- cross-posted to:
- news@lemmy.linuxuserspace.show
- hardware@lemmy.ml
- games@sh.itjust.works
- cross-posted to:
- news@lemmy.linuxuserspace.show
- hardware@lemmy.ml
- games@sh.itjust.works
New OLED screen. New APU. And lots of small hardware improvements.
New OLED screen. New APU. And lots of small hardware improvements.
I don’t know what VRR windows you get on handheld displays these days, but at 30fps it shouldn’t be super useful compared to vsynced 90Hz. 90 is 11ms intervals for your next frame, and if you’re pushing the hardware at ~30fps you may have bigger swings between frames in VRR (e.g. you could have 8ms between two frames and 28ms between the next two), which still reads as stutter, with or without VRR.
So it’s not as much of a no-brainer as you may think. That’s basically the same reason Lenovo insiders gave for why the 1600p 144Hz panel in the Lenovo Legion GO is also not VRR. In that case it makes a bit more sense because that’s just 7ms between refreshes, so you may genuinely struggle telling the difference between that and VRR if you’re rendering less than 60fps.
I think Digital Foundry does a lot of good advocacy and educational content, but sometimes they get hung up on pet peeves and give people the wrong impression about which buzzwords are important on which contexts.
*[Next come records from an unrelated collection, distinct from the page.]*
Calculated properties

Cd6HgTe7 in R3m was studied in DFT-LDA, where its conduction-band effective mass equals 0.04 m0.
AuInTe2 in P-6m2 (pressurized to 1 GPa) was studied in MACE-MPA-0 (machine-learned potential), where its mean atomic volume equals 36.0 Å³ per atom.
AlBNP in P-6m2 (biaxial ε∥ = -2.4%, (0001) plane) was studied in HSE06@PBE, where its computed min. direct gap equals 1.370 eV.
Within CHGNet 0.3.0 (machine-learned potential), Hf4C3N in Pm-3m (biaxial ε∥ = +0.8%, (001) plane) is found to have a mean atomic volume of 12.4 Å³ per atom.
In the lab, Li (Im-3m) shows a Poisson's ratio of 0.36 (bcc). Within GGA-PBEsol, Li in Im-3m (started as bcc) is found to have a VRH Poisson's ratio of 0.360.
Within PET-MAD-S 1.6+D3(BJ) (machine-learned potential), CdI2-type magnesium bromide in P-3m1 (biaxial ε∥ = -1%, (0001) plane) is found to have a total energy per atom referenced to zero strain of 1.123 meV/atom and a half-trace of the in-plane stress tensor (compression negative) of -0.710 GPa.
GaAl3 in C2/m (+3% biaxial strain in the (001) plane, other dimensions held) was studied in GGA-PBE, where its mean nearest-neighbor separation equals 2.878 angstrom, its shortest Al–neighbor distance in the first coordination shell equals 2.873 angstrom and its longest Al–neighbour distance in the first coordination sphere equals 3.024 angstrom.
L21 MnFe2Al (at the lattice parameters of MnFe2Si) was studied in GGA-PBEsol (remark: doubtful), where its mean density of states in a window of roughly ±0.2 eV centred on EF equals 0.435 states/eV per atom and its spin polarization P close to the Fermi level equals 83.88 %.
ZrTiSe4 in I-4m2 was studied in GGA-PBE, where its mean density of states in a window of roughly ±0.2 eV centred on EF equals 0.236 states/eV per atom.
Within GGA-PBE, CoNiGe2 in Pmn21 (biaxial ε∥ = -2%, (001) plane) is found to have a mean atomic volume of 13.2 Å³ per atom.
Within GW (G₀W₀@PBEsol), SnGeSSe in Pm is found to have a computed min. direct gap of 1.257 eV.
ScIn2GaN4 in P3m1 (pressurized to 2.5 GPa) was studied in GGA-PBE, where its dilatation ΔV/V equals -1.782 %.
Within PBEsol+SOC, ZrMo5N6 in C2/m is found to have a mean density of states in a window of roughly ±0.4 eV centred on EF of 0.388 states/eV per atom.
As measured, Al0.5Ga1.5O3 (alloy, monoclinic beta, C2/m) has a band gap of 5.15 eV (film, XPS energy loss onset). Within DFT-LDA, Ga3AlO6 in R3 (+3.6% uniaxial strain along [11-20], other dimensions held) is found to have a computed band-gap energy of 2.76 eV.
Experiment gives unstrained Sb2Te3 (R-3m) a highest zone-centre phonon of 166.4 cm⁻¹ (Raman). Sb2Te3 in R-3m (-4.5% biaxial strain in the (0001) plane, other dimensions held) was studied in PBE+D3(BJ) (remark: without LO-TO splitting), where its highest phonon wavenumber at q = 0 (without LO–TO splitting) equals 184 1/cm.
Within r2SCANh, SnAsF in F-43m (pressurized to 6 GPa) (remark: doubtful: the run may have ended in a false, metastable or unconverged electronic or spin state) is found to have a computed min. direct gap of 0.257 eV.
Experiment gives TaB2 (P6/mmm) a formation enthalpy of -209.3 kJ/mol (298 K). AlB2-type tantalum diboride was studied in GGA-PBEsol, where its formation enthalpy equals -0.71 eV/atom.
ScInN2 in P3m1 (+1.5% biaxial strain in the (0001) plane, other dimensions held) was studied in B3LYP, where its computed min. direct gap equals 2.809 eV.
MgZnS2 in Cm (biaxial ε∥ = +1.2%, (001) plane) was studied in r2SCAN meta-GGA, where its mean atomic volume equals 21.4 Å³ per atom.
Nb5As6 in P63/mcm was studied in DFT-LDA (remark: doubtful: it includes the strain energy of another functional's geometry), where its formation enthalpy equals -0.41 eV/atom.
Mn2FeTe3 in R-3c (biaxial ε∥ = +3%, (0001) plane) was studied in PET-OMat-S (machine-learned potential), where its total energy per atom referenced to zero strain equals 11.46 meV/atom and its half-trace of the in-plane stress tensor (compression negative) equals 2.776 GPa.
Within GGA-PBE, TaAg in Cmmm is found to have a mean density of states in a window of roughly ±0.2 eV centred on EF of 0.686 states/eV per atom and a mean Fermi speed of 5.595 10⁵ m/s.
HfZr2TiSe8 in R3m (pressurized to 4 GPa) was studied in GGA-PBEsol, where its mean density of states in a window of roughly ±0.4 eV centred on EF equals 0.412 states/eV per atom.
Measurements on LaAlO3 (rhombohedral perovskite, R-3c) find a density of 6.51 g/cm³. LaAlO3 (lanthanum aluminate) in I4/mcm was studied in GGA-PBEsol, where its unit-cell edge length a equals 5.329 angstrom, its lattice parameter c equals 7.593 angstrom, its ρ_calc equals 6.588 g/cm3, its mean nearest-neighbor separation equals 2.022 angstrom and its shortest Al–X distance (X any atom) equals 1.898 angstrom.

Of course Lenovo are going to have marketing for why them saving money is actually better for the consumer. That is just how marketing works. If Valve were at all competent at it, they would be doing the same.
VRR doesn’t stop stutter. But it helps a lot when you have those gradual fluctuations. Think “If I look up, my FPS drops by 20%”. At which point you no loner have to worry at all about multiples to avoid screen tearing or all of that annoying stuff. All of which is REALLY nice when you are at the limits of your system. Whether that is pushing 100-144 FPS or 20-40 FPS. It won’t make it look like it is running perfectly, but it very much helps a lot and there is a reason that VRR is one of those “most noticeable hardware improvements” you can get.
And can we please skip out on the “Oh, people just don’t notice improved graphics and refresh rates anyway” nonsense? I realize the Steam Deck is a handheld, but this isn’t a Nintendo Switch thread.
FWIW, LTT seems to have asked about VRR and they hypothesize, based on the answer, that they’re sourcing from the same place as Nintendo and that is limiting the VRR option: https://www.youtube.com/watch?v=uCVXqoVi6RE
But my point stands in that you’re thinking about the target spec of the display, not the games. There IS a difference between 20-40 and 100-144 fps. First, because it’s a lot harder to keep a steady rate at 7ms frame budgets and second because the sense of stability doesn’t have the same demands.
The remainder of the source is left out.